EXERCISE DETAILS.
Search the entries for the word "monoclinic" and report each line that has it.

##### INFORMATION PROVIDED

DFT-PBEsol gives the (10$\bar{1}$0) Zr$_{3}$Mn$_{3}$Ge$_{2}$Si surface in P$\bar{6}$2m, No. 189 (t$_{film}$ = 5.7 Å) a work function φ of 3.5 eV.
optB86b-vdW predicts that the (110) surface of MnRh2Al in Fm-3m (6.3 Å film) has a work function φ of 4.7 eV.
DFT-PBEsol gives the (100) RhCu surface in I4$_{1}$/amd, No. 141 (t$_{film}$ = 11.1 Å) a work function φ of 5.1 eV.
AM05 gives the (11-20) surface of Pt3Cu in R-3m (6.8 Å film) a work function φ of 4.8 eV.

BaCu₂Sb₂Se₆ (No. 2) was studied in r²SCAN+rVV10, where its computed E_gap equals 0.48 eV.

Ra₂FeWO₆ (No. 139) was studied in r²SCAN+U, where its computed E_gap equals 2.00 eV.

Ba₂Ti₆O₁₁N₂ (No. 8) was studied in DFT-HSE06, where its computed E_gap equals 3.21 eV.

Within DFT-HSE06, K2Mo4O13 (P-1) is found to have a computed E_gap of 4.58 eV.

CdInVF₆ (No. 5) was studied in DFT-HSE06, where its computed E_gap equals 3.23 eV.

BaPbBr₂F₂ (No. 99) was studied in DFT-HSE06, where its computed E_gap equals 4.31 eV.

BiCuGe2S6 (C2/c) was studied in DFT-r2SCAN, where its computed E_gap equals 1.08 eV.

Within DFT-HSE06, LiSrRhF₆ (No. 149) is found to have a computed E_gap of 4.67 eV.

Within DFT-HSE06, LaTaN₂S (No. 99) is found to have a computed E_gap of 1.62 eV.

C₁₅H₁₂Cl₂N₂O₂ (No. 2) was studied in r²SCAN+rVV10, where its computed E_gap equals 2.71 eV.

Sr₃AsP₂ (No. 189) was studied in DFT-HSE06, where its computed E_gap equals 1.07 eV.

LiPb2GaCl6 (R3) was studied in DFT-HSE06, where its computed E_gap equals 3.72 eV.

Computed values

Na3LiF4 (Pm-3m)
functional: PBE+D3
remark: doubtful: the cell and its end members may not have kept one structure
mixing enthalpy with respect to Fm-3m LiF and Fm-3m NaF: 53.27 meV per atom

NaLi3F4 (Pm-3m)
functional: PET-OMat-S+D3(BJ) (machine-learned potential)
mixing enthalpy with respect to Fm-3m LiF and Fm-3m NaF: 79.54 meV per atom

According to HSE06 hybrid DFT, rhombohedral Au1 La1 O2 [R-3m] has a computed bandgap energy of 3.73 eV.
At the r²SCAN+D4 level, trigonal Te [P3121] shows a computed bandgap energy of 0.40 eV. Measurements on it find a band gap of 0.33 eV.
At the HSE06 hybrid DFT level, InAl(BO3)2 [R-3] shows a computed bandgap energy of 6.00 eV.
According to HSE06 hybrid DFT, orthorhombic C1 Cl1 N1 [Pmmn] has a computed bandgap energy of 7.27 eV.
According to HSE06 hybrid DFT, SrHfF6 [Fm-3m] has a computed bandgap energy of 9.26 eV.
According to HSE06 hybrid DFT, hexagonal Cs1 Rb1 Te2 [P-6m2] has a computed bandgap energy of 1.32 eV.
At the HSEsol level, tetragonal Cs1 Cu1 Mo1 Se4 [I-4] shows a computed bandgap energy of 1.74 eV.
At the r²SCANh level, orthorhombic Cu1 Dy1 S2 [Pnma] (remark: 4f levels left out) shows a computed bandgap energy of 2.54 eV.
At the r²SCAN+U level, rhombohedral Co1 Fe1 La1 O6 Sr1 [R3] shows a computed bandgap energy of 0.25 eV.
At the r2SCAN meta-GGA level, orthorhombic Be2 Zr1 [Imma] shows a computed bandgap energy of 0.00 eV.
According to DD-r²SCANH, triclinic H1 Na1 O5 Si2 [P1] has a computed bandgap energy of 9.48 eV.
At the DD-RSH-CAM with spin-orbit coupling level, orthorhombic Br3 Ca1 Tl1 [Pnma] shows a computed bandgap energy of 5.55 eV.
At the HSE06 hybrid DFT level, tetragonal Ba2 Na2 O5 Sn1 [P4/mmm] shows a computed bandgap energy of 3.34 eV.
According to HSE06 hybrid DFT, monoclinic O3 Sb1 Ta1 [C2/m] has a computed bandgap energy of 1.47 eV.
According to r²SCAN+rVV10, NdTmS3 [P21/m] (remark: 4f levels left out) has a computed bandgap energy of 0.87 eV.
According to r²SCAN+rVV10, Ag5SbS4 [Cmc21] has a computed bandgap energy of 1.04 eV. Experimentally, it has a band gap of 1.6 eV (stephanite).
According to HSE06 hybrid DFT, infinite-layer SrFeO2 has a computed bandgap energy of 1.79 eV.
According to r²SCAN+U, tetragonal F6 Fe1 Mn1 [P4/mmm] has a computed bandgap energy of 0.00 eV.
According to r2SCAN meta-GGA, monoclinic As1 Cr1 Se3 V3 [Pm] has a computed bandgap energy of 0.10 eV.
According to DD-r²SCANH with spin-orbit coupling, CsKPt3Se4 [Fmm2] has a computed bandgap energy of 2.12 eV.
According to HSE06 hybrid DFT, hexagonal O2 Pd1 [P63mc] has a computed bandgap energy of 2.53 eV.
At the HSE06 hybrid DFT level, tetragonal Ag1 Al2 Na1 S4 [I-4] shows a computed bandgap energy of 3.58 eV.
According to HSE06 hybrid DFT, RaHfO3 [Pm-3m] has a computed bandgap energy of 5.22 eV.
At the HSE06 hybrid DFT level, orthorhombic K2 Pd1 Sb2 [Cmcm] shows a computed bandgap energy of 0.00 eV.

{"compound": "SrCaZn₃", "space_group": "Cmcm, #63", "method": "DFT (r2SCAN)", "worst-axis ρ0λ [×10⁻¹⁶ Ω m²]": 21.3}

DFT results

4H polytype of SiC (P6₃mc) with nitrogen substituted for 2.78% of its silicon atoms (1.3×10²¹ dopants per cm³), r2SCAN cell dimensions of the dopant-free crystal, periodic neutral dopants, k site 4-fold coordinated by C, local point group m, spin-orbit effects excluded | LAK on r2SCAN geometries (remark: not checked against measurements; another form is close in energy, and other methods may prefer it; the valence band edge is ill-defined) | theoretical mean energy of the minority-spin N p level in the gap (above the valence band edge) 2.36 eV | theoretical bottom of the minority-spin N p level in the gap (above the valence band edge) 2.22 eV | theoretical top of the minority-spin N p level in the gap (above the valence band edge) 2.54 eV | filling of the minority-spin N p level in the gap 0.0 % | share on N of the minority-spin N p level in the gap 29 %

{"formula": "chalcopyrite CuBS2", "xc": "derived from AMSET without the carriers' screening of phonons (r2SCAN's bands fitted to HSE06's, with spin-orbit coupling), and from the phonons' Boltzmann equation (r2SCAN)", "dimensionless figure of merit at 600 K, optimised over electron concentration, with the phonon thermal conductivity scaled from 300 K": 0.18}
Simulation summary

formula	symmetry	case	functional	remark	work function [eV]	observed
(111) gold surface	Im-3m	5.6 Å film	DFT-PBE	-	5.2	Au (Fm-3m): work function = 5.3 eV (single crystal, (111) face)
LaAu3	-	film with its surfaces parallel to the (0001) planes, about 7 Å thick, with Ag for the outermost La	DFT-PBEsol	-	4.9	-
PbCdTe2	-	neutral tellurium-on-cadmium antisite in a sheet, 36-atom cell	PBE+D3(BJ)	doubtful	2.3	-
VSeTe	P-3m1	ultrathin sheet, 2 layers	DFT (LDA)	-	5.1	-
Hf2TiCN2	Imm2	(010) surface, 11.3 Å film	PBE+rVV10L	-	2.8	-
(11-20) ordered Hf0.5Ti0.5Si surface	R-3m	5.7 Å film	DFT-PBEsol	-	4.5	-
(001) zirconium monogermanide surface	Fm-3m	16.2 Å film	DFT-PBEsol	-	4.4	-
YTaC2	R-3m	(11-20) surface, 8.1 Å film	DFT (r2SCAN)	-	3.4	-
LaB6	Pm-3m	(111) surface, 7.2 Å film	PW91	-	4.4	work function = 2.9 eV (single crystal, (111) face, thermionic and retarding methods)
(001) LaCoAl4 surface	Pmma	20.8 Å film	DFT-PBEsol	-	3.2	-
TaWMo2	Cmm2	(010) surface, 6.8 Å film	DFT-PBE	-	4.7	-
CaZrSi2	-	film with its surfaces parallel to the (010) planes, about 8 Å thick (on the ordered crystal's own axes), with La for the outermost Ca	DFT (LDA)	-	3.6	-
First-principles data

Task: estimate the r²SCAN result for the (103) facet of S2Zr9 (I41/amd).
Answer: E_surf 1.6 J/m^2

Q: What does r²SCAN give for the (100) facet of Ca12IrPb4 (Im-3m)?
A: The E_surf is 0.6 J/m^2.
Simulation summary

| formula | space group | functional | electron band mass [m_e] |
|---|---|---|---|
| TlNiAlF6 | P312 | WC | 5.45 |
| monoclinic MgAg2SiS2TeSe | Cc | TM | 0.60 |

* SrV10O15 (001) surface (Cmce, orthorhombic): r2SCAN+U adsorption energy of CO on a metal or metalloid ion -1.67 eV
* CsLaZnTe3 (Cmcm, orthorhombic): the study of doping limits (r2SCAN+rVV10, against HSE06's band edges) n-type doping limit below the conduction-band bottom 0.34 eV, p-type doping limit above the valence-band top 0.08 eV, lower doping limit 0.08 eV
* Y5ZrN6 (C2/m, monoclinic), C interstitial defect (C_i): r2SCAN binding energy of one added C atom -2.62 eV, volume that one added C atom takes up 13.1 Å³, change of the cell's net moment with one C atom added 0.00 μB
* SrCuScTe3 (Cmcm, orthorhombic): HSE06 calculated band gap 0.92 eV
* La3ScO6 (R-3, rhombohedral), Fe interstitial defect (Fe_i): r2SCAN, against HSE06's band edges defect's donor level, below the conduction-band bottom 1.58 eV, defect's acceptor level, above the valence-band top 4.69 eV, defect's deepest level, from the nearer band edge 2.32 eV
* TaRh (Pmma): r2SCAN, from the Fermi surface mean plasma frequency 5.18 eV
* VMoO2 (Pc): r2SCAN+U bulk modulus 153 GPa
* InZr3N2 (P63/mmc, hexagonal): r2SCAN shear modulus 103 GPa, Young's modulus 257 GPa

First-principles data

| formula | space group | system | functional | remark | result |
|---|---|---|---|---|---|
| majindeite (Mg<sub>2</sub>Mo<sub>3</sub>O<sub>8</sub>) | - | Mg diffusion via vacancies, ion charge: 2, path: the easiest | HSE06 on a learned potential's paths | - | migration barrier 1.08 eV |
| aluminum arsenide | - | Si<sub>i</sub> diffusion, doubly positive | r2SCAN | At the highest saddle the closed shell isn't the lowest electronic state | migration barrier (in all three dimensions) 1.45 eV |
| aluminium oxide | C2/m, no. 12 | Zr<sub>i</sub> diffusion, θ-phase, net charge +4 | HSE06 | r2SCAN's barrier changed by +0.51 eV from the smaller supercell to the larger, so it may not be converged in the cell's size; In r2SCAN a form with the displaced host atom further from the guest, or the host further rearranged, lies up to 0.3 eV below the lowest compact form | migration barrier (along [0 1 0]) 1.96 eV |
| titania | I4<sub>1</sub>/amd, no. 141 | Ru<sub>i</sub> diffusion, anatase, net charge +4, unpaired electrons: 2 | HSE06 | - | migration barrier (in all three dimensions) 1.57 eV |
DFT results

intermetallic YPt2Al (Fm-3m) was studied in r2SCAN, where its formation energy from the elements equals -1.04 eV per atom.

##########

TASK ANSWER.
According to HSE06 hybrid DFT, monoclinic O3 Sb1 Ta1 [C2/m] has a computed bandgap energy of 1.47 eV.
According to r2SCAN meta-GGA, monoclinic As1 Cr1 Se3 V3 [Pm] has a computed bandgap energy of 0.10 eV.
| monoclinic MgAg2SiS2TeSe | Cc | TM | 0.60 |
* Y5ZrN6 (C2/m, monoclinic), C interstitial defect (C_i): r2SCAN binding energy of one added C atom -2.62 eV, volume that one added C atom takes up 13.1 Å³, change of the cell's net moment with one C atom added 0.00 μB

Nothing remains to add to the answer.